The ECB report on Hungary’s FTT experiment.

We’ve posted a link to the full analysis by the ECB on the FTT that Hungary experimented with. In summary the prognosis was not good.

On 3 July 2012, the European Central Bank (ECB) received a request from the Hungarian Ministry for the National Economy for an opinion on a new draft law introducing a financial transaction tax (hereinafter the ‘FTT Law’). On 5 July 2012 the ECB received a request from the Ministry for an opinion on a new amending proposal to the FTT Law. On 9 July 2012 the Parliament adopted the FTT Law with the changes introduced by the new amending proposal.

Summary of the ECB findings

The European Central Bank criticised Hungary’s new financial transaction tax stating that it impaired the independence of the country’s central bank, providing a new hurdle in Budapest’s loan talks with international lenders. The ECB’s criticism came hours after Hungary’s central bank kept interest rates steady, deciding against a rate cut as the escalating euro zone crisis poses risks to the forint, which has indirectly been undermined by a lack of confidence in the country.

Investors have concerns with regards to the government’s unorthodox policies and tax changes, including the financial transactions tax. The Hungarian government pushed the FTT through parliament in July in the hope that it would finance social tax cuts in 2013.

The ECB; “The new FTT (financial transaction tax) law impairs the National Bank of Hungary’s functional and institutional independence.” The ECB said the tax could disrupt monetary policy transmission and could be seen as a way to finance the public sector from central bank money, thus violating European Union rules.

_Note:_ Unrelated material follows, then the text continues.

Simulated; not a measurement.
{"material": "amorphous Hf₀.₆La₀.₄O₁.₈ on GaN", "family": "amorphous insulators on GaN and silicon carbide", "design": {"channel": "GaN", "host": "Hf", "guest": "La", "share": 0.4, "nitrogen": 0}, "what": "one periodic stack of amorphous Hf₀.₆La₀.₄O₁.₈ and GaN(0001), with two interfaces", "formula": "Ga120Hf21La14H18N120O72", "method": "Quenched from the melt with the learned potential PET-MAD, and partly relaxed in r²SCAN with the channel's inner planes held. The barriers use this stack's line-up, HSE06 edges for the channel, and dielectric-dependent PBE0 edges for the vibrating glass. The channel is two mirrored halves, whose backs are capped with hydrogen and face each other across a gap.", "check_against_measurements": {"summary": "Barriers for holes were compared with 18 photoemission values from three groups, mostly of simple oxides on GaN. A change of insulator within one group's values was 0.63 eV off, against 1.03 eV for predicting no change, but among the metal oxides alone it was hardly better than predicting no change. Barriers for electrons failed the same check (1.6 eV off, no better than no change), and oxynitrides, the interface's own dipole and the other properties are unchecked.", "properties": {"barrier for holes": {"bar": "missed, with an error in a change of 0.63 eV, where 0.5 was allowed and predicting no change gives 1.03", "least_change_taken_as_resolved": "0.65 eV"}}, "failed": {"barrier for electrons": "an error in a change of 1.63 eV, against a bar of 0.50 and 1.60 for predicting no change"}}, "known_limit": "Against 12 measured cases on GaN and SiC, ten of this method's conduction edges were within about 0.8 eV, as often high as low. MgO's was about 3 eV too low, and that of an oxide of Al and Ti 1.5 eV too high. So a change in the barrier for electrons between insulators was no better than predicting none.", "caveats": ["By our own rule, a cell is partly crystallised if its cations' strongest Bragg peak is over half a perfect crystal's. Glassy ones have 0.15 to 0.4 of it, and some lie between.", "The hybrid's gaps of these glasses can miss those of real films by about 2 eV either way. Silica's is 9.9 eV against a measured 8.9 (Afanas'ev and Stesmans, 2000), and MgO's barriers on GaN are 2.3 eV for holes and 0.1 for electrons, against a measured 1.2 and 2.8 (Supardan and colleagues, 2019)."], "against_photoemission": "This very pair wasn't compared. In the check's HfO₂ on GaN, the barrier for holes is 0.31 eV above the median of 2 series of measurements (whose values span 1.3 eV). This design may miss by another amount.", "quench_ps": 13.8, "partly_crystallised": false, "strongest_bragg_peak_of_the_cations": 0.271, "barriers_ev": {"electrons": 1.917, "holes": 0.761}, "r2scan_gap_at_one_k_point_ev": 2.38, "largest_force_left_ev_angstrom": 0.089, "structure_from_learned_potential": {"lattice_angstrom": [[9.567, 5.524, 0.0], [-9.567, 5.524, 0.0], [0.0, 0.0, 45.542]], "sites_fractional": [["Ga", 0.0039, 0.5068, 0.6165], ["Ga", 0.1704, 0.8392, 0.6165], ["Ga", 0.0023, 0.0067, 0.6187], ["Ga", 0.1686, 0.3447, 0.6154], ["Ga", 0.3367, 0.6731, 0.6162], ["Ga", 0.3316, 0.1691, 0.6149], ["Ga", 0.4991, 0.5002, 0.6149], ["Ga", 0.6639, 0.8351, 0.6151], ["Ga", 0.5026, 0.0028, 0.6154], ["Ga", 0.6661, 0.3351, 0.6071], ["Ga", 0.8318, 0.6716, 0.6182], ["Ga", 0.8379, 0.1718, 0.6183], ["N", 0.1679, 0.6722, 0.6019], ["N", 0.3364, 0.005, 0.6014], ["N", 0.1667, 0.1735, 0.6024], ["N", 0.3369, 0.5058, 0.6014], ["N", 0.5006, 0.8377, 0.601], ["N", 0.4991, 0.3343, 0.6004], ["N", 0.6668, 0.6681, 0.602], ["N", 0.8338, 0.0035, 0.6032], ["N", 0.6718, 0.1702, 0.602], ["N", 0.8338, 0.5056, 0.603], ["N", 0.9994, 0.8371, 0.6039], ["N", 0.9978, 0.3379, 0.6018], ["Ga", 0.1674, 0.6679, 0.5592], ["Ga", 0.3336, 0.0001, 0.5589], ["Ga", 0.1657, 0.167, 0.5594], ["Ga", 0.3334, 0.5008, 0.5588], ["Ga", 0.4997, 0.8332, 0.5587], ["Ga", 0.4976, 0.3332, 0.5574], ["Ga", 0.6672, 0.6671, 0.5591], ["Ga", 0.8341, 0.0007, 0.5598], ["Ga", 0.6677, 0.1645, 0.5582], ["Ga", 0.8362, 0.5034, 0.5585], ["Ga", 0.0002, 0.8345, 0.5601], ["Ga", 0.9992, 0.3335, 0.5592], ["N", 0.0, 0.5, 0.545], ["N", 0.1667, 0.8333, 0.545], ["N", 0.0, 0.0, 0.545], ["N", 0.1667, 0.3333, 0.545], ["N", 0.3333, 0.6667, 0.545], ["N", 0.3333, 0.1667, 0.545], ["N", 0.5, 0.5, 0.545], ["N", 0.6667, 0.8333, 0.545], ["N", 0.5, 0.0, 0.545], ["N", 0.6667, 0.3333, 0.545], ["N", 0.8333, 0.6667, 0.545], ["N", 0.8333, 0.1667, 0.545], ["Ga", 0.0, 0.5, 0.502], ["Ga", 0.1667, 0.8333, 0.502], ["Ga", 0.0, 0.0, 0.502], ["Ga", 0.1667, 0.3333, 0.502], ["Ga", 0.3333, 0.6667, 0.502], ["Ga", 0.3333, 0.1667, 0.502], ["Ga", 0.5, 0.5, 0.502], ["Ga", 0.6667, 0.8333, 0.502], ["Ga", 0.5, 0.0, 0.502], ["Ga", 0.6667, 0.3333, 0.502], ["Ga", 0.8333, 0.6667, 0.502], ["Ga", 0.8333, 0.1667, 0.502], ["N", 0.1667, 0.6667, 0.488], ["N", 0.3333, 1.0, 0.488], ["N", 0.1667, 0.1667, 0.488], ["N", 0.3333, 0.5, 0.488], ["N", 0.5, 0.8333, 0.488], ["N", 0.5, 0.3333, 0.488], ["N", 0.6667, 0.6667, 0.488], ["N", 0.8333, 1.0, 0.488], ["N", 0.6667, 0.1667, 0.488], ["N", 0.8333, 0.5, 0.488], ["N", 0.0, 0.8333, 0.488], ["N", 1.0, 0.3333, 0.488], ["Ga", 0.1667, 0.6667, 0.445], ["Ga", 0.3333, 1.0, 0.445], ["Ga", 0.1667, 0.1667, 0.445], ["Ga", 0.3333, 0.5, 0.445], ["Ga", 0.5, 0.8333, 0.445], ["Ga", 0.5, 0.3333, 0.445], ["Ga", 0.6667, 0.6667, 0.445], ["Ga", 0.8333, 1.0, 0.445], ["Ga", 0.6667, 0.1667, 0.445], ["Ga", 0.8333, 0.5, 0.445], ["Ga", 0.0, 0.8333, 0.445], ["Ga", 1.0, 0.3333, 0.445], ["N", 0.0, 0.5, 0.4309], ["N", 0.1667, 0.8333, 0.4309], ["N", 0.0, 0.0, 0.4309], ["N", 0.1667, 0.3333, 0.4309], ["N", 0.3333, 0.6667, 0.4309], ["N", 0.3333, 0.1667, 0.4309], ["N", 0.5, 0.5, 0.4309], ["N", 0.6667, 0.8333, 0.4309], ["N", 0.5, 0.0, 0.4309], ["N", 0.6667, 0.3333, 0.4309], ["N", 0.8333, 0.6667, 0.4309], ["N", 0.8333, 0.1667, 0.4309], ["Ga", 0.0, 0.5, 0.388], ["Ga", 0.1667, 0.8333, 0.388], ["Ga", 0.0, 0.0, 0.388], ["Ga", 0.1667, 0.3333, 0.388], ["Ga", 0.3333, 0.6667, 0.388], ["Ga", 0.3333, 0.1667, 0.388], ["Ga", 0.5, 0.5, 0.388], ["Ga", 0.6667, 0.8333, 0.388], ["Ga", 0.5, 0.0,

Budapest began talks with the International Monetary Fund and the EU last week after an eight-month delay, boosting investor hopes for a deal on a financing backstop which Hungary, with the highest debt in Central Europe, needs to cut its borrowing costs and avert a market blowout. But the ECB statement signalled a fresh conflict with Viktor Orban’s centre-right government, only weeks after Budapest ended a seventh-month dispute with lenders over another piece of legislation that jeopardised the central bank’s independence. Orban has said the financial transactions tax would remain in place even if lenders oppose it. It will be levied on commercial banks as well as on the central bank’s overnight facility and the two-week bills it sells to banks as part of its role in controlling money in circulation.

An IMF/EU mission, which arrived for preliminary talks to Budapest last week, ended its visit yesterday. The negotiations, even before the ECB’s statement on Tuesday, were expected to span several months.